Waris Dirie was born in a family of nomads in Somalia, probably in 1965. At the age of 3 she was victim of female genital mutilation (FGM) a barbarian practice still widespread in many countries in Northern and Eastern Africa. At age 13 she was given in marriage to a 60 years old neighbor - refusing this match she escaped and walked for nine days through the desert until she reached the house of her grandmother in Mogadishu. Rejected by her parents, she was ultimately send as a maid (in fact a slave) for the family of a Somali diplomat living in London. Very badly treated and working only for food, shelter and some old clothes she spend there six years almost never leaving the embassy and not even allowed to watch TV. When in 1985 the family she worked for had to leave Great Britain, she stayed behind, as homeless illegal immigrant. She finally managed to find a janitorial job in a McDonalds and it was there than in 1986 a famous photograph Terence Donovan discovered her, when she was cleaning the floor next to his table...
What followed was a great career of top model, a couple of small movie roles (including in a James Bond movie), the writing of a bestselling autobiography and finally the launching of the first worldwide campaign against female genital mutilation (FGM), a barbarian custom NOT LINKED with any religion, which probably originated in Ancient Egypt at least 3000 years ago, long before the appearance of both Christianism and Islam (and maybe even predating Judaism). This horror is still practiced today in at least 28 states, most of them situated in Northern and Eastern Africa (and also in Yemen and Indonesia). Waris Dirie campaign helped however to start a movement towards the decline and disappearance of FGM.

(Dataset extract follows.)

[-9.716, 0.0, 0.0], [-0.656, 1.115, 36.408]], "species": ["Rh", "Pb", "Pb", "Rh", "Pb", "Pb", "Pb", "Rh", "Pb", "O", "O", "O", "O", "O", "O", "Zn", "Zn", "Zn", "Zn", "Zn", "Zn", "O", "O", "O", "O", "O", "O", "Zn", "Zn", "Zn", "Zn", "Zn", "Zn", "O", "O", "O", "O", "O", "O", "Zn", "Zn", "Zn", "Zn", "Zn", "Zn", "O", "O", "O", "O", "O", "O", "Zn", "Zn", "Zn", "Zn", "Zn", "Zn", "O", "O", "O", "O", "O", "O", "Zn", "Zn", "Zn", "Zn", "Zn", "Zn", "O", "O", "O", "O", "O", "O", "Zn", "Zn", "Zn", "Zn", "Zn", "Zn", "O", "O", "O", "O", "O", "O", "Zn", "Zn", "Zn", "Zn", "Zn", "Zn", "Zn", "O", "O", "O", "Zn", "Zn", "O", "O", "O", "Zn", "Zn", "Zn", "Zn", "O", "O", "Zn", "Zn", "O", "O", "Zn", "O", "O", "Zn", "Zn", "Pb", "Pb", "Pb", "Pb", "Rh", "Rh", "Pb", "Pb", "Rh", "Pb", "Pb", "Rh", "Pb", "Pb", "Rh", "Pb", "Pb", "Rh", "Pb", "Pb"], "cartesian_positions_angstrom": [[-8.382, 4.357, -15.335], [-7.438, 1.686, -15.279], [-4.269, 1.419, -15.114], [-3.565, 4.26, -15.017], [-0.924, 3.112, -13.913], [-5.452, 3.581, -13.021], [-2.434, 0.196, -12.874], [-8.1, 2.872, -12.865], [-8.254, 0.065, -12.613], [-4.882, 2.839, -10.805], [-6.554, 5.569, -10.764], [-8.104, 2.784, -10.703], [-3.229, 0.002, -10.684], [-1.625, 2.807, -10.734], [-9.618, 5.586, -10.688], [-6.457, 1.832, -10.177], [-3.243, 1.935, -10.178], [-4.879, 4.708, -10.131], [-0.056, 1.872, -10.154], [-1.563, 4.628, -10.13], [-8.066, 4.576, -9.924], [-6.474, 1.866, -8.165], [-3.256, 1.883, -8.159], [-4.865, 4.683, -8.148], [-0.0, 1.866, -8.131], [-1.609, 4.682, -8.133], [-8.087, 4.656, -7.999], [-1.629, 2.803, -7.543], [-3.233, 0.015, -7.556], [-0.015, 5.622, -7.494], [-4.863, 2.812, -7.534], [-6.453, 0.02, -7.489], [-8.095, 2.752, -7.486], [-6.469, 0.002, -5.51], [-8.095, 2.791, -5.506], [-3.239, 0.001, -5.552], [-4.858, 2.806, -5.541], [-0.005, -0.001, -5.508], [-1.625, 2.803, -5.542], [-8.096, 4.672, -4.92], [-0.012, 1.871, -4.912], [-4.846, 4.672, -4.917], [-6.468, 1.872, -4.906], [-1.629, 4.67, -4.92], [-3.24, 1.866, -4.924], [-8.097, 4.675, -2.929], [0.0, 1.87, -2.929], [-4.858, 4.675, -2.929], [-6.478, 1.87, -2.929], [-1.619, 4.675, -2.929], [-3.239, 1.87, -2.929], [-6.478, 0.0, -2.296], [-8.097, 2.805, -2.296], [-3.239, 0.0, -2.296], [-4.858, 2.805, -2.296], [0.0, 0.0, -2.296], [-1.619, 2.805, -2.296], [-6.478, 0.0, -0.316], [-8.097, 2.805, -0.316], [-3.239, 0.0, -0.316], [-4.858, 2.805, -0.316], [0.0, 0.0, -0.316], [-1.619, 2.805, -0.316], [-8.097, 4.675, 0.316], [0.0, 1.87, 0.316], [-4.858, 4.675, 0.316], [-6.478, 1.87, 0.316], [-1.619, 4.675, 0.316], [-3.239, 1.87, 0.316], [-8.097, 4.675, 2.296], [0.0, 1.87, 2.296], [-4.858, 4.675, 2.296], [-6.478, 1.87, 2.296], [-1.619, 4.675, 2.296], [-3.239, 1.87, 2.296], [-6.478, 0.0, 2.929], [-8.097, 2.805, 2.929], [-3.239, 0.0, 2.929], [-4.858, 2.805, 2.929], [0.0, 0.0, 2.929], [-1.619, 2.805, 2.929], [-6.475, 0.019, 4.902], [-8.069, 2.797, 4.907], [-3.239, -0.009, 4.915], [-4.879, 2.795, 4.907], [0.006, -0.01, 4.913], [-1.617, 2.807, 4.916], [-8.072, 4.667, 5.514], [0.023, 1.873, 5.496], [-4.878, 4.666, 5.512], [-6.474, 1.858, 5.607], [-1.616, 4.68, 5.542], [-3.255, 1.874, 5.5], [-1.609, 2.764, 8.027], [-8.049, 4.66, 7.482], [-4.896, 4.655, 7.48], [-1.612, 4.694, 7.546], [-3.309, 0.011, 8.058], [-9.633, 0.018, 8.064], [0.043, 1.889, 7.474], [-3.267, 1.889, 7.481], [-6.47, 1.842, 7.601], [-8.088, 2.835, 8.185], [-4.854, 2.833, 8.191], [-6.47, 5.556, 8.261], [-1.609, 4.679, 10.286], [-9.62, 5.628, 10.03], [-3.326, 5.613, 10.024], [0.01, 1.856, 10.719], [-3.218, 1.843, 10.682], [-8.099, 2.849, 10.179], [-4.83, 2.84, 10.191], [-6.47, 1.868, 10.604], [-6.466, 5.53, 10.224], [-1.606, 2.749, 10.027], [-4.763, 4.658, 11.131], [-8.182, 4.663, 11.117], [-1.673, 5.315, 12.815], [-6.5, 0.562, 13.054], [-9.504, 2.071, 13.692], [-3.51, 2.064, 13.767], [-8.734, 4.778, 13.789], [-4.297, 4.759, 13.807], [-6.512, 3.297, 14.72], [-1.693, 4.44, 15.663], [-8.944, 3.035, 16.297], [-8.129, 0.276, 16.334], [-4.888, 0.255, 16.38], [-4.096, 3.006, 16.389], [-1.649, 1.548, 17.123], [-6.507, 2.984, 18.029], [-4.074, 1.438, 18.878], [-3.3, 4.241, 18.891], [-9.865, 4.257, 18.736], [-8.898, 1.486, 18.751], [-6.537, 0.009, 19.73], [-1.613, 1.43, 20.455]]}}, {"contact_face": "(100)", "contact_strains_percent": [-3.7, -4.7], "area_angstrom2": 36.3, "formula": "O36Pb18Rh9Zn36", "electron_barrier_eV": -0.69, "hole_barrier_eV": 3.19, "interface_energy_J_per_m2": 0.96, "rough_electron_barrier_at_the_opposite_face_eV": 0.82, "k_mesh": [6, 4, 1], "largest_force_eV_per_angstrom": 0.111, "relaxation_settled": true, "thickest_mixed_layer_angstrom": 0.0, "contact_atoms": 27, "contact_atoms_over_3.6_angstrom_from_the_semiconductors": 21, "structure_from_the_learned_potential": {"lattice_angstrom": [[0.0, 5.61, 0.0], [-6.478, 0.0, 0.0], [3.131, -1.144, 40.33]], "species": ["Pb", "Pb", "Rh", "Rh", "Pb", "Rh", "Pb", "O", "O", "O", "O", "Zn", "Zn", "Zn", "Zn", "O", "O", "O", "O", "Zn", "Zn", "Zn", "Zn", "O", "O", "O", "O", "Zn", "Zn", "Zn", "Zn", "O", "O", "O", "O", "Zn", "Zn", "Zn", "Zn", "O", "O", "O", "O", "Zn", "Zn", "Zn", "Zn", "O", "O", "O", "O", "Zn", "Zn", "Zn", "Zn", "O", "O", "O", "O", "Zn", "Zn", "Zn", "Zn", "O", "O", "O", "O", "Zn", "Zn", "Zn", "Zn", "O", "O", "Zn", "O", "O", "Zn", "Zn", "Zn", "Pb", "Pb", "Pb", "Pb", "Rh", "Rh", "Pb", "Pb", "Pb", "Pb", "Rh", "Rh", "Pb", "Pb", "Pb", "Pb", "Rh", "Rh", "Pb", "Pb"], "cartesian_positions_angstrom": [[-6.286, 0.052, -15.542], [-4.344, 2.857, -15.18], [-2.064, 4.298, -14.581], [-2.059, 1.42, -14.577], [-3.816, 0.064, -12.945], [-0.069, 0.037, -12.89], [-0.458, 2.858, -12.796], [-0.004, 5.604, -10.75], [-3.27, 5.614, -10.724], [-1.545, 2.798, -10.729], [-4.888, 2.785, -10.751], [-3.237, 1.931, -10.191], [-1.637, 4.68, -10.146], [-4.89, 4.603, -10.106], [-6.412, 1.821, -10.014], [-1.625, 4.679, -8.162], [-3.23, 1.881, -8.182], [-4.866, 4.676, -8.13], [-6.472, 1.857, -8.068], [-4.834, 2.803, -7.504], [-3.243, 0.018, -7.54], [-1.63, 2.812, -7.518], [-0.012, 5.584, -7.484], [-3.239, 0.004, -5.553], [-4.852, 2.806, -5.528], [-0.003, -0.004, -5.514], [-1.622, 2.809, -5.538], [-4.852, 4.676, -4.909], [-0.001, 1.874, -4.913], [-1.63, 4.674, -4.907], [-3.235, 1.866, -4.907], [-4.858, 4.675, -2.929], [0.0, 1.87, -2.929], [-1.619, 4.675, -2.929], [-3.239, 1.87, -2.929], [-3.239, 0.0, -2.296], [-4.858, 2.805, -2.296], [0.0, 0.0, -2.296], [-1.619, 2.805, -2.296], [-3.239, 0.0, -0.316], [-4.858, 2.805, -0.316], [0.0, 0.0, -0.316], [-1.619, 2.805, -0.316], [-4.858, 4.675, 0.316], [0.0, 1.87, 0.316], [-1.619, 4.675, 0.316], [-3.239, 1.87, 0.316], [-4.858, 4.675, 2.296], [0.0, 1.87, 2.296], [-1.619, 4.675, 2.296], [-3.239, 1.87, 2.296], [-3.239, 0.0, 2.929], [-4.858, 2.805, 2.929], [0.0, 0.0, 2.929], [-1.619, 2.805, 2.929], [-3.242, 0.0, 4.932], [-4.86, 2.805, 4.921], [0.0, -0.003, 4.921], [-1.623, 2.805, 4.928], [-4.864, 4.67, 5.516], [0.0, 1.866, 5.505], [-1.618, 4.675, 5.514], [-3.246, 1.872, 5.517], [-1.608, 4.68, 7.526], [-3.256, 1.878, 7.531], [0.004, 1.862, 7.507], [-4.87, 4.662, 7.525], [0.008, 5.62, 8.119], [-4.882, 2.802, 8.128], [-3.247, -0.008, 8.056], [-1.612, 2.797, 8.069], [-1.605, 2.788, 10.075], [-3.257, -0.017, 10.073], [-4.852, 4.672, 10.731], [0.025, 5.635, 10.147], [-4.906, 2.804, 10.162], [-0.038, 1.868, 10.863], [-3.245, 1.867, 10.621], [-1.624, 4.67, 10.624], [-3.187, 1.71, 13.313], [-1.297, 4.52, 13.299], [-4.423, 4.521, 14.134], [-0.039, 1.719, 14.038], [-2.22, 0.326, 15.55], [-2.223, 3.124, 15.549], [0.02, 4.527, 16.608], [-4.486, 1.721, 16.588], [-1.172, 1.72, 17.816], [-3.289, 4.527, 17.816], [-5.474, 3.123, 19.021], [-5.475, 0.323, 19.025], [-3.264, 1.721, 20.114], [-1.194, 4.524, 20.124], [-4.437, 4.525, 21.325], [-0.025, 1.721, 21.379], [-2.234, 0.318, 22.462], [-2.243, 3.125, 22.466], [-0.067, 4.52, 23.601], [-4.361, 1.713, 23.626]]}, "structure_relaxed_in_r2scan": {"lattice_angstrom": [[0.0, 5.61, 0.0], [-6.478, 0.0, 0.0], [3.135, -1.132, 40.301]], "species": ["Pb", "Pb", "Rh", "Rh", "Pb", "Rh", "Pb", "O", "O", "O", "O", "Zn", "Zn", "Zn", "Zn", "O", "O", "O", "O", "Zn", "Zn", "Zn", "Zn", "O", "O", "O", "O", "Zn", "Zn", "Zn", "Zn", "O", "O", "O", "O", "Zn", "Zn", "Zn", "Zn", "O", "O", "O", "O", "Zn", "Zn", "Zn", "Zn", "O", "O", "O", "O", "Zn", "Zn", "Zn", "Zn", "O", "O", "O", "O", "Zn", "Zn", "Zn", "Zn", "O", "O", "O", "O", "Zn", "Zn", "Zn", "Zn", "O", "O", "Zn", "O", "O", "Zn", "Zn", "Zn", "Pb", "Pb", "Pb", "Pb", "Rh", "Rh", "Pb", "Pb", "Pb", "Pb", "Rh", "Rh", "Pb", "Pb", "Pb", "Pb", "Rh", "Rh", "Pb", "Pb"], "cartesian_positions_angstrom": [[-6.253, 0.047, -15.549], [-4.291, 2.853, -15.129], [-2.012, 4.282, -14.619], [-2.005, 1.427, -14.605], [-3.748, 0.054, -12.951], [-0.048, 0.036, -12.907], [-0.369, 2.854, -12.783], [-0.034, 5.611, -10.755], [-3.284, 5.611, -10.72], [-1.543, 2.795, -10.74], [-4.892, 2.789, -10.698], [-3.234, 1.93, -10.195], [-1.651, 4.667, -10.148], [-4.913, 4.623, -10.103], [-6.429, 1.819, -9.998], [-1.63, 4.678, -8.158], [-3.226, 1.88, -8.178], [-4.872, 4.682, -8.122], [-6.476, 1.856, -8.051], [-4.832, 2.805, -7.516], [-3.246, 0.019, -7.541], [-1.632, 2.814, -7.514], [-0.019, 5.584, -7.48], [-3.24, 0.003, -5.548], [-4.851, 2.805, -5.529], [-0.005, -0.006, -5.506], [-1.623, 2.808, -5.529], [-4.852, 4.674, -4.915], [0.002, 1.875, -4.92], [-1.632, 4.675, -4.91], [-3.237, 1.866, -4.912], [-4.858, 4.675, -2.929], [0.0, 1.87, -2.929], [-1.619, 4.675, -2.929], [-3.239, 1.87, -2.929], [-3.239, 0.0, -2.296], [-4.858, 2.805, -2.296], [0.0, 0.0, -2.296], [-1.619, 2.805, -2.296], [-3.239, 0.0, -0.316], [-4.858, 2.805, -0.316], [0.0, 0.0, -0.316], [-1.619, 2.805, -0.316], [-4.858, 4.675, 0.316], [0.0, 1.87, 0.316], [-1.619, 4.675, 0.316], [-3.239, 1.87, 0.316], [-4.858, 4.675, 2.296], [0.0, 1.87, 2.296], [-1.619, 4.675, 2.296], [-3.239, 1.87, 2.296], [-3.239, 0.0, 2.929], [-4.858, 2.805, 2.929], [0.0, 0.0, 2.929], [-1.619, 2.805, 2.929], [-3.247, -0.004, 4.931], [-4.865, 2.803, 4.916], [-0.002, -0.007, 4.917], [-1.628, 2.8, 4.924], [-4.869, 4.665, 5.534], [-0.002, 1.863, 5.514], [-1.619, 4.673, 5.522], [-3.252, 1.871, 5.527], [-1.614, 4.677, 7.519], [-3.272, 1.877, 7.527], [-0.005, 1.854, 7.501], [-4.884, 4.65, 7.534], [-0.005, 5.62, 8.153], [-4.898, 2.786, 8.169], [-3.253, -0.01, 8.07], [-1.62, 2.791, 8.091], [-1.621, 2.776, 10.068], [-3.266, -0.022, 10.066], [-4.857, 4.655, 10.671], [0.011, 5.625, 10.162], [-4.933, 2.774, 10.196], [-0.085, 1.853, 10.941], [-3.248, 1.856, 10.674], [-1.647, 4.65, 10.678], [-3.171, 1.722, 13.353], [-1.308, 4.529, 13.318], [-4.381, 4.53, 14.264], [-0.041, 1.728, 14.071], [-2.184, 0.336, 15.562], [-2.171, 3.13, 15.561], [0.037, 4.538, 16.594], [-4.48, 1.73, 16.535], [-1.146, 1.725, 17.832], [-3.283, 4.534, 17.829], [-5.469, 3.126, 18.955], [-5.46, 0.334, 18.985], [-3.26, 1.731, 20.072], [-1.171, 4.531, 20.107], [-4.424, 4.53, 21.322], [-0.002, 1.728, 21.372], [-2.199, 0.321, 22.416], [-2.207, 3.125, 22.436], [-0.04, 4.531, 23.578], [-4.309, 1.717, 23.566]]}}], "notes_on_the_results": {"notes": ["at electron barriers under 0.37 eV the Fermi level is inside r²SCAN's own conduction band, whose electrons may hold the barrier up", "the search could add or remove atoms at the chemical potentials given, as if from a reservoir, and the interface energy includes what that gained; had the two crystals been their only source, with pure elements left over, the same cells would give 1.05 J/m², or less if those elements reacted in turn"]}, "run_times": ["structure search with the learned potential PET-MAD, 4 runs (69 to 160 atoms): 330 to 876 s each on 16 vCPUs (AMD EPYC).", "r²SCAN relaxation in our DFT code, 4 runs (69 to 160 atoms): 131 to 296 s each on 16 vCPUs (Intel Xeon).", "r²SCAN single point in our DFT code (69 atoms): 231 s on 16 vCPUs (Intel Xeon).", "r²SCAN single point in our DFT code, 3 runs (99 to 160 atoms): 166 to 258 s each on 16 vCPUs (Intel Xeon)."]}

Today, retired from modelling, mother of two sons, Waris Dirie lives most of the time in Austria and still fights against FGM.
"Desert flower" is a very well done, very realistic and very touching story of her life. Although ultimately very optimistic, this film contains also some scenes which I found harder to watch than most of the horror movies I ever saw... Brace yourself for very hard moments.
In this film the main role is played by an Ethopian top model/actress, Liya Kebede, and she does an excellent job! A child actress, Soraya Omar Scego, plays Waris when she was 13 - and she is even more amazing!
I watched this film with fascination and I was greatly touched by it. I recommend it warmly and I really believe it should be more known around the world.